### [SELECTED PASSAGE]
◆ ◆ ◆ ◆ ◆ ◆ ◆
It’s the one thing I know how to make in the kitchen besides rice crispie treats—sushi.
It sounds surprising, for who is willing to create such an intricate delicacy at home, and who would possess the know-how? I’ve often been asked how I learned to do this. Did I take a class? Did someone teach me? The answer is, I learned the way we all learn everything: through observation, imitation, and trial and error.
I observe the sushi chefs, first and foremost. At the majority of Japanese restaurants, you can grab a seat at the sushi bar and watch how the rolls are, well, rolled. If you don’t want to risk making the sushi masters uncomfortable by standing up to gain a full view of their stations, you can usually still see the action through the refrigerated glass display cases of fish. While making nigiri, the chefs normally mold the rice cubes and shape the slices of fish against them with bare hands raised high above the level of the glass cases, so from wherever you’re seated you can get a clear shot of this visual learning lesson.
It is in this manner that I learned how to scissor the sheets of seaweed down the middle, as most sushi places will use only half a sheet. The rice gets applied to the matte, not shiny, side of the nori; then it’s usually rolled inside-out (meaning with the rice on the outside) with the stuffing on the inside. Rolling them the other way around produces super-ultra-mega-skinny rolls, good for making traditional tekka (tuna) or kappa (cucumber) maki, but it also means you must add less rice and leave a blank ridge on the nori with which to seal the roll. When it comes to rolling fatter maki with heavier fillers like softshell crab, then the seaweed-and-rice wrap gets rolled from the narrower side.
It helps to be overly inquisitive and unafraid to ask. Dirty looks and language barriers don’t dissuade me from hounding the harried chefs, who invariably ask if I’m a spy for another restaurant or if I own my own restaurant, thereby explaining my efforts to leech their wisdom.
◆ ◆ ◆ ◆ ◆ ◆ ◆
### [TASK ITEM]
According to the selected passage, which side of the nori does the rice get applied to? Answer in a few words, please.
◆ ◆ ◆ ◆ ◆ ◆ ◆
Calculated properties

At the PET-OMAD-S (machine-learned potential) level, w-BN (P63mc) (-0.75% biaxial strain in the (0001) plane) (remark: without LO-TO splitting) shows a highest-frequency Γ mode without LO–TO splitting of 1139 cm^-1. In the lab, unstrained BN (hexagonal, AA' stacking, P63/mmc) shows a highest zone-centre phonon of 1366 cm⁻¹ (Raman spectroscopy).

According to GGA-PBE, CSiO4 (F222) has a theoretical density of 2.683 g/cm^3, an average nearest-neighbor distance of 1.458 Å, an a-axis lattice constant of 4.255 Å, a unit-cell edge length b of 8.804 Å, a c-axis length of 13.76 Å and a mean C-site bond distance (CN = 4) of 1.400 Å.

According to MACE-MPA-0 (machine-learned potential), Zr2CrSi6 (C222, orthorhombic) (-3.6% equibiaxial strain in (100), other strain components zero) has an energy difference ΔE with respect to the unstrained lattice of 55.76 meV atom⁻¹ and a half-trace of the in-plane stress tensor (compression negative) of -18.21 GPa.

According to GGA-PBEsol, SrCaPb2O6 (P4/mmm) has a theoretical density of 7.116 g/cm^3, an average nearest-neighbor distance of 2.272 Å, an a-axis lattice constant of 4.207 Å, a c-axis length of 8.413 Å and a mean Pb-site bond distance (CN = 6) of 2.104 Å.

According to r2SCAN+SOC, ThAu2 (P6/mmm) (at 6 GPa) has a mean atomic volume of 21.6 Å^3/atom. As measured, ThAu2 (P6/mmm) at ambient pressure has a volume of 22.06 Å³/atom (diffraction).

At the SCAN level, WZ InP shows a mean atomic volume of 25.5 Å^3/atom. In experiments on InP (F-43m), the volume is 25.03 Å³/atom (diffraction).

At the SevenNet-0 (machine-learned potential) level, TiRu2Al (P4/mmm, tetragonal) ([001] axis strained uniaxially by +1%) shows an energy difference ΔE with respect to the unstrained lattice of 0.568 meV atom⁻¹ and a tension-positive uniaxial stress of 1.333 GPa.

At the GGA-PBE level, RuNiAg2 (R3m, rhombohedral) shows an electronic density of states near the Fermi level (within about 0.2 eV) of 1.033 states/eV per atom and an avg. Fermi velocity v_F of 3.262 10⁵ m/s.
Compound  Method  Remark  Energy barrier measured from the isolated adsorbed reactants [eV]
reaction CHCHC(C)O* + O* → CCHC(C)O* + OH* on the Ru(10-15) surface  optB88-vdW//rev-vdW-DF2  the same calculation in rev-vdW-DF2 missed its lab check  1.33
DFT results

L12 Cu3Al [Pm-3m], neutral missing aluminum atom, Al-rich regime | DFT (r2SCAN) | unrelaxed E_form 1.83 eV | ΔM_tot 0.0 μB
Ti3SnO8 [Immm], neutral missing oxygen atom, 4j, frac. coords. 0.5 0 0.31, μ_O at the O-rich limit | DFT (r2SCAN) | unrelaxed E_form 5.48 eV | ΔM_tot 0.0 μB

DFT results

At the DFT-PBEsol level, neutral V_Y (next to 3 As, 1 S and 2 Te) in Y6As3TeS2 in C2/m (36-atom simulation cell) (remark: doubtful: it relaxed to a cell whose proportions differ from the given one's by over 8%) shows a density of states within about 0.4 eV of the Fermi level of 0.274 states/eV per atom.
According to DFT-HSE06, Ba2TiNbO6 in Fm-3m (remark: doubtful) has a density of states within about 0.4 eV of the Fermi level of 0.172 states/eV per atom.
According to DFT-r2SCAN, neutral V_Ce in CeNiGa6 in P4/mmm (32-atom simulation cell) has a density of states within about 0.4 eV of the Fermi level of 0.880 states/eV per atom and a largest spin moment on one atom of 0.560 μB.
According to DFT-r2SCAN, RuCoAl2 in Pmm2 has a density of states within about 0.4 eV of the Fermi level of 0.539 states/eV per atom.
According to DFT-r2SCAN, Ti2CoIrGe2 in Pmc21 has a density of states within about 0.4 eV of the Fermi level of 0.697 states/eV per atom and an energy of mixing from TiIrGe and TiCoGe in the Pnma structure of 4.055 meV/atom.
At the BEEF-vdW level, neutral V_Mn (4-fold site) in cubic LaMn7O12 (40-atom simulation cell) shows a density of states within about 0.4 eV of the Fermi level of 0.210 states/eV per atom, a spin polarisation near the Fermi level of 80.69 %, a net spin moment of the cell of 49 μB and a largest spin moment on one atom of 3.823 μB.
According to DFT-HSE06, La5Ni2Sb in Fmmm has a density of states within about 0.4 eV of the Fermi level of 0.892 states/eV per atom.
According to r2SCAN+rVV10, NbW3Se6Te2 in P3m1 has a density of states within about 0.4 eV of the Fermi level of 0.242 states/eV per atom.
◆ ◆ ◆ ◆ ◆ ◆ ◆
### [TASK RESULT]
The matte side, not the shiny one.